All that is left for Obama is to enjoy cheering crowds during his trip's quick European leg, which began with his Thursday speech in Berlin. Yet that very adoration--which is reflected in polls showing that the European public vastly prefers him to McCain--may represent the trip's sole remaining political danger for the Democrat. U.S. conservatives are poised to argue that Obama's popularity with audiences abroad ought to raise doubts among Americans at home.

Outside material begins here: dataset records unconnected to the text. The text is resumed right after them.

Simulation summary

| crystal | symmetry | case | method | result | experiment |
|---|---|---|---|---|---|
| 4H-zinc(II) selenide | - | (10-10) face, 3.4 Å thick | GGA-PBEsol | conduction band minimum below the vacuum level 3.65 eV | ZnSe (F-43m): electron affinity 4.09 eV (300 K) |
| Zn2GeSiN4 | Pc | neutral Si-on-Ge antisite, 32-atom cell, from the pure elements | GGA-PBEsol | formation enthalpy -2.29 eV | - |
| Ni3O4 | Fd-3m | - | GGA-PBEsol | D(E) averaged from about 0.4 eV below to about 0.4 eV above EF 0.631 states/eV per atom | - |
| lutetia | - | film with its surfaces parallel to the (0001) planes, thickness of about 12 Å, with substitution of the outermost O by Se | LDA | calculated smallest direct gap 1.240 eV | - |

This reprises an argument that Republicans deployed against Democratic nominee John Kerry in 2004. At the GOP National Convention, former New York City Mayor Rudy Giuliani mocked Kerry's claim that he had more support from foreign leaders than Bush did. "To me," Giuliani insisted, "that raises the risk that he might well accommodate his position to their viewpoint." Vice President Cheney, charging from the opposite direction, argued that Bush's international unpopularity demonstrated his determination to stand up for America. "George W. Bush," Cheney thundered, "will never seek a permission slip to defend the American people." The bottom-line message: The more support a candidate inspires abroad, the less Americans can trust him to defend their own national interests.
McCain is unlikely to state the case so baldly, because he has repeatedly pledged to mend fences with allies after the antagonism over the Iraq war. (In fact, Bush has also worked more closely with America's allies in Europe and Asia during his second term.) But some conservatives are already reviving the 2004 arguments. On his radio show this week, Rush Limbaugh declared of Europeans: "They love Obama because he loathes America." Conservative blogger Jennifer Rubin predicted that "the race for international popularity" might prompt Obama to undermine Israel and abandon Iraq.
Could arguments like these hurt Obama? Andrew Kohut, director of the nonpartisan Pew Research Center for the People and the Press, is dubious. Recent Pew surveys have found a slight increase since 2004 (from 67 percent to 71 percent) in the number of Americans who say they think the U.S. is less respected in the world than in the past--and a bigger jump in the share who consider that a major problem (56 percent, up from 43 percent). "More people see the importance of rebuilding international ties than four years ago," Kohut says. And foreign acclaim could help Obama maintain that he is better equipped than McCain to restore those connections.
But fault lines remain. College-educated Obama supporters, when asked why they back him, nearly always insist that his election--as a mixed-race, mixed-heritage president--would transform America's image abroad. I have almost never heard that argument from blue-collar voters, especially blue-collar men, who Pew polls show are the voting bloc least concerned about America's international standing and most supportive of GOP arguments that the best way to ensure peace is through military strength, not diplomacy.
European cheers may strengthen Obama at Starbucks, but it remains to be seen whether they will sweeten his prospects at Dunkin' Donuts.